You are viewing a plain text version of this content. The canonical link for it is here.
Posted to user@pig.apache.org by Kevin Weil <ke...@gmail.com> on 2008/10/08 21:00:16 UTC
BinStorage and versioning
Hi,
Say that I write out a tuple with three fields using BinStorage. And then
in a couple months, I add a parameter, so now I write out a tuple with a new
fourth field. If I'm loading a directory containing the files that have
both of these tuples, and I say
a = LOAD 'my_directory' using BinStorage() as (f1, f2, f3, f4)

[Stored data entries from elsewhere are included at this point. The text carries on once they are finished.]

Relaxed point defects in Pb2SrIr3O11 (Pn-3)

Each is one defect in a periodic cell, named by the atoms that it adds and removes. Nearby atoms may have rearranged, and its site needn't be the most stable one. Unless it was free, the lattice is the bulk crystal's, which may come from another functional.

One O vacancy (Ir12O43Pb8Sr4, net moment 0.3 μB), relaxed in r2SCAN:
67
Lattice="9.5546 0 0 0 9.5546 0 0 0 9.5546" pbc="T T T"
Sr 4.789 4.767 0.002
O 3.827 7.145 0.448
O 0.932 7.176 0.453
O 7.176 0.453 0.932
Ir 7.214 2.395 0.862
O 7.173 4.327 0.956
O 7.173 7.178 1.148
Pb 3.963 1.188 1.209
Pb 1.209 3.963 1.188
O 3.359 3.353 1.373
O 2.377 8.451 2.341
O 8.451 2.341 2.377
O 5.909 2.362 2.354
O 5.218 5.737 2.374
Ir 7.161 5.657 2.384
O 9.11 5.746 2.404
O 2.354 5.909 2.362
Ir 0.862 7.214 2.395
Ir 3.897 7.182 2.376
O 5.215 8.633 2.401
Ir 7.17 8.693 2.385
O 9.125 8.679 2.368
O 3.353 1.373 3.359
O 1.373 3.359 3.353
Pb 3.629 3.629 3.629
O 7.179 7.177 3.624
O 7.145 0.448 3.827
O 7.177 4.315 3.8
Ir 7.182 2.376 3.897
Pb 1.188 1.209 3.963
O 0.956 7.173 4.327
O 3.8 7.177 4.315
Sr 4.767 0.002 4.789
Sr 0.002 4.789 4.767
O 5.737 2.374 5.218
O 8.633 2.401 5.215
O 2.374 5.218 5.737
Ir 2.384 7.161 5.657
O 2.404 9.11 5.746
O 2.362 2.354 5.909
Pb 5.929 5.929 5.929
Pb 8.384 8.399 5.928
O 8.17 6.162 6.153
O 6.153 8.17 6.162
O 0.448 3.827 7.145
O 0.453 0.932 7.176
Ir 2.395 0.862 7.214
O 4.327 0.956 7.173
O 7.178 1.148 7.173
Ir 5.657 2.384 7.161
Ir 8.693 2.385 7.17
O 7.177 3.624 7.179
O 4.315 3.8 7.177
Ir 2.376 3.897 7.182
O 1.148 7.173 7.178
O 3.624 7.179 7.177
O 6.162 6.153 8.17
O 8.185 8.185 8.185
Pb 8.399 5.928 8.384
Pb 5.928 8.384 8.399
O 2.341 2.377 8.451
O 2.401 5.215 8.633
Ir 2.385 7.17 8.693
O 2.368 9.125 8.679
O 5.746 2.404 9.11
O 8.679 2.368 9.125
Sr 9.531 9.531 9.531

what will happen when BinStorage tries to load the first tuple with only
three fields? Will f4 just be NULL?
Thanks,
Kevin
Re: BinStorage and versioning
Posted by Kevin Weil <ke...@gmail.com>.
Just tested -- it does not work in the release, but in the types branch it
does:
Thanks!
> cat f3.txt
a b c
> cat f4.txt
A B C D
a = load 'f3.txt' using PigStorage(' ') as (f1, f2, f3);
b = load 'f4.txt' using PigStorage(' ') as (F1, F2, F3, F4);
both = union a, b;
store both into 'fields.bz2' using BinStorage();
c = load 'fields.bz2' using BinStorage() as (p1, p2, p3, p4);
dump c;
(a, b, c)
(A, B, C, D)
k = foreach c generate p4;
dump k;
(D)
(NULL)
On Wed, Oct 8, 2008 at 12:59 PM, Olga Natkovich <ol...@yahoo-inc.com> wrote:
> It should work just fine; the missing data will be replaced with null at
> least in the types branch.
>
> Olga
>
> > -----Original Message-----
> > From: Kevin Weil [mailto:kevinweil@gmail.com]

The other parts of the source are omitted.